## Action item
Find the lines of the material below that include the string "without", then copy each one.
==== Data section
r²SCAN+U run on BaMnFeF7 [P21/c, No. 14] finished: 5p-projected electron count per Ba site in the occupied bands = 6.0, barium 5p band centre (filled states only, valence band top at zero) = -11.25 eV, 3d-projected electron count per Mn site in the occupied bands = 5.1, manganese 3d band centre (filled states only, valence band top at zero) = -1.77 eV, 3d-projected electron count per Fe site in the occupied bands = 5.5, iron 3d band centre (filled states only, valence band top at zero) = -7.00 eV
r²SCAN run on ScCoSi2 [Pnma, No. 62] finished: volume-normalized absorption cross section of a small nanosphere in water (400–700 nm) = 11 μm²/μm³, volume-normalized absorption cross section of a small nanosphere in water (700–1350 nm) = 3.3 μm²/μm³
r²SCAN run on Ag5In2Ga4 [C2/m, No. 12] finished: interband part of Im ε(ω) at a photon energy of 0.5 eV = 111, interband part of Im ε(ω) at a photon energy of 0.75 eV = 80, interband part of Im ε(ω) at a photon energy of 1 eV = 70, interband part of Im ε(ω) at a photon energy of 1.25 eV = 60, interband part of Im ε(ω) at a photon energy of 1.5 eV = 36, interband part of Im ε(ω) at a photon energy of 2 eV = 21
r²SCAN run on Y3Pd13B2 [P6/mmm, No. 191] finished: CIE 1976 lightness = 80, a* = 3, CIELAB b* (+ yellow, − blue) = 2, CIE 1976 a,b chroma = 3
Simulation summary

ScGaAl2N4 [Pm], (100) biaxial strain, ε = -0.5%
functional: HSE06+BSE
refractive index n at 589 nm with electron-hole interaction: 2.428

ordered Mg0.75Zn0.25O [Pmmm], under 16 GPa pressure
functional: HSE06+BSE
refractive index n at 589 nm with electron-hole interaction: 1.869

ordered Mg0.5Zn0.5O [I41/amd], under 5 GPa pressure
functional: HSE06+BSE
refractive index n at 589 nm with electron-hole interaction: 1.958

MgCdZnTeO6 [R3]
functional: HSE06+BSE
refractive index n at 589 nm with electron-hole interaction: 2.014

Na2TaBiO6 [R3], +0.8% biaxial strain in the (0001) plane
functional: HSE06+BSE
refractive index n at 589 nm with electron-hole interaction: 2.508

MgZnHfO4 [Cm]
functional: HSE06+BSE
refractive index n at 589 nm with electron-hole interaction: 1.975

Ba2H2Br3Cl [Pm]
functional: HSE06+BSE
refractive index n at 589 nm with electron-hole interaction: 1.991

ordered MgS0.5Se0.5 [R-3m], under 2.5 GPa pressure
functional: HSE06+BSE
refractive index n at 589 nm with electron-hole interaction: 2.598

BeZn3S4 [P-4m2]
functional: HSE06+BSE
refractive index n at 589 nm with electron-hole interaction: 2.526

Sc3GaAl2N6 [P-3m1]
functional: HSE06+BSE
refractive index n at 589 nm with electron-hole interaction: 2.837

magnesium monoxide [P3m1], [1-100]–[11-20] shear strain: +3.6%
functional: HSE06+BSE
refractive index n at 589 nm with electron-hole interaction: 1.793
lab value: unstrained MgO (Fm-3m): refractive index = 1.74 (at 589 nm)

MgAl2SnO6 [R3], (0001) biaxial strain, ε = +0.5%
functional: HSE06+BSE
refractive index n at 589 nm with electron-hole interaction: 1.913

- anatase (titania), biaxially strained by +1% in the (001) plane: r2SCAN cell volume per atom 11.5 Å3/atom [expt.: unstrained TiO2 (I41/amd): volume = 12.01 Å³/atom (diffraction)]
- fcc metallic lead, P = 2 GPa: PET-OMAD-S (machine-learned potential) bulk modulus K 49 GPa [expt.: Pb (fcc, Fm-3m) at ambient pressure: bulk modulus = 46 GPa]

| Crystal | Space group | Case | Theory | Remark | Result | measured |
|---|---|---|---|---|---|---|
| rock-salt sodium chloride | Fm-3m | - | optB88-vdW | - | mean atomic volume 21.9 Å³ per atom | volume = 22.42 Å³/atom (295 K, diffraction) |
| antifluorite lithium sulfide | Fm-3m | +3% biaxial strain parallel to (110) | PET-MAD-S 1.6 (machine-learned potential) | - | mean atomic volume 16.1 Å³ per atom | unstrained Li2S (Fm-3m): volume = 15.62 Å³/atom (diffraction) |
| tetragonal platinum(II) sulfide | - | biaxially strained by -4.5% in the (001) plane, cell otherwise fixed | DFT (r2SCAN) | - | strain energy 72.06 meV/atom; average in-plane stress (tensile positive) -15.07 GPa | - |
| purple plague (AuAl<sub>2</sub>) | - | - | revTPSS | - | formation enthalpy -0.34 eV per atom | formation enthalpy = -30.2 kcal/mol (298 K) |
| In<sub>2</sub>ScAlN<sub>4</sub> | R-3m | - | DFT-LDA | - | mean atomic volume 10.9 Å³ per atom | - |
| LiKTe | P4/nmm | uniaxially strained by +2% along [001] | hybrid DFT (HSE06) | - | theoretical VBM–CBM gap 3.18 eV | - |
| L12 scandium trialuminide | - | at 20 GPa | DFT (PBEsol) | - | density of electronic states g(E) within roughly 0.2 eV on either side of the Fermi level 0.260 states/eV per atom; mean magnitude of the group velocity on the Fermi surface 8.586 10⁵ m/s; VRH shear modulus G 116.4 GPa; VRH Young's modulus 283.0 GPa; stiffness matrix element C11 299.1 GPa; stiffness matrix element C12 98.95 GPa | ScAl3 (L1_2, Pm-3m) at ambient pressure: Young's modulus = 166 GPa (298 K); ScAl3 (Pm-3m) at ambient pressure: shear modulus = 68 GPa |
| Mo<sub>2</sub>NbW | P2/m | - | DFT (PBE) | - | mean atomic volume 16.4 Å³ per atom | - |
| B32 GaLi | - | -3% biaxial strain parallel to (001) | DFT (r2SCAN) | without LO-TO splitting | highest optical phonon frequency at Γ 386 cm⁻¹ | - |
| GaInN<sub>2</sub> | R3m | uniaxially strained by -0.5% along [0001] | PBE+D3 | - | mean atomic volume 13.8 Å³ per atom | - |
| MoTa | Pm-3m | - | DFT (PBEsol) | - | mean atomic volume 16.3 Å³ per atom | - |
| TaRu2Al | P4/mmm | - | DFT (r2SCAN) | - | stiffness matrix element C33 457.3 GPa; stiffness matrix element C44 141.3 GPa; ν<sub>H</sub> 0.263; longitudinal sound speed in the polycrystalline material 6.167 km/s; speed of sound (shear waves, polycrystal) 3.498 km/s; Debye temperature Θ<sub>D</sub> from the average sound velocity 474.7 K | - |
| wurtzite zinc oxide | P6<sub>3</sub>mc | - | GW (G₀W₀@PBE) | - | theoretical lowest direct band-gap energy E<sub>dir</sub> 1.897 eV | band gap = 3.4 eV (298 K) |
| CuIrMo<sub>2</sub> | Pmm2 | - | DFT (PBEsol) | without LO-TO splitting | highest optical phonon frequency at Γ 254 cm⁻¹ | - |
| CdPd | P-6m2 | - | DFT (r2SCAN) | without LO-TO splitting | highest optical phonon frequency at Γ 197 cm⁻¹ | - |
| cubic Laves phase Ni<sub>2</sub>La | - | - | DFT (r2SCAN) | - | bulk resistivity at room temperature 33.6 μΩ cm | - |
| rock-salt magnesium sulfide | - | - | RPBE | - | CBM effective mass 0.36 m0 | - |
| CsCl-type CaPd | - | - | DFT-LDA | - | stiffness matrix element C11 91.31 GPa; stiffness matrix element C12 64.91 GPa; stiffness matrix element C44 35.22 GPa; ν<sub>H</sub> 0.354; longitudinal sound speed in the polycrystalline material 4.136 km/s; speed of sound (shear waves, polycrystal) 1.964 km/s | - |
| half-Heusler PtHfGe | F-43m | +1% biaxial strain parallel to (110) | MACE-MPA-0 (machine-learned potential) | - | mean atomic volume 19.8 Å³ per atom | - |
| antifluorite Rb2Te | Fm-3m | - | DFT (r2SCAN) | - | theoretical lowest direct band-gap energy E<sub>dir</sub> 2.490 eV | - |
| Al<sub>3</sub>SbAs<sub>2</sub> | I-4m2 | - | DFT-LDA | - | speed of sound (shear waves, polycrystal) 3.027 km/s; Debye temperature Θ<sub>D</sub> from the average sound velocity 346.7 K | - |
| potassium iodide (KI) | Fm-3m | - | PET-OMAD-S (machine-learned potential) | - | longitudinal sound speed in the polycrystalline material 2.464 km/s; speed of sound (shear waves, polycrystal) 1.300 km/s; Debye temperature Θ<sub>D</sub> from the average sound velocity 123.5 K | longitudinal speed of sound = 2.623 km/s, transverse speed of sound = 1.382 km/s (rock salt, single crystal, 295 K, Hill average of single-crystal constants, ultrasonic pulse), Debye temperature = 132 K (limit as T approaches 0 K) |
| β-tin(II) telluride | - | at 1.5 GPa | DFT (PBEsol) | - | VRH shear modulus G 32.18 GPa; VRH Young's modulus 80.64 GPa; stiffness matrix element C11 155.2 GPa; stiffness matrix element C12 3.95 GPa; stiffness matrix element C44 16.61 GPa; ν<sub>H</sub> 0.253 | SnTe (Fm-3m) at ambient pressure: shear modulus = 19.7 GPa (ultrasonic pulse echo), Young's modulus = 51.2 GPa (ultrasonic pulse echo), C11 = 112.5 GPa (298 K), C12 = 7.5 GPa (298 K), Poisson's ratio = 0.3 (ultrasonic pulse echo); SnTe (rock salt, Fm-3m) at ambient pressure: C44 = 11.33 GPa (300 K) |
| tetragonal thallium indium diselenide | I4/mcm | - | HSE06@PBE | - | theoretical lowest direct band-gap energy E<sub>dir</sub> 0.912 eV | smallest direct gap = 1.36 eV (TlSe type, single crystal, forbidden direct transition, extrapolated to zero pressure, optical absorption) |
========
## Answer for this exercise
| B32 GaLi | - | -3% biaxial strain parallel to (001) | DFT (r2SCAN) | without LO-TO splitting | highest optical phonon frequency at Γ 386 cm⁻¹ | - |
| CuIrMo<sub>2</sub> | Pmm2 | - | DFT (PBEsol) | without LO-TO splitting | highest optical phonon frequency at Γ 254 cm⁻¹ | - |
| CdPd | P-6m2 | - | DFT (r2SCAN) | without LO-TO splitting | highest optical phonon frequency at Γ 197 cm⁻¹ | - |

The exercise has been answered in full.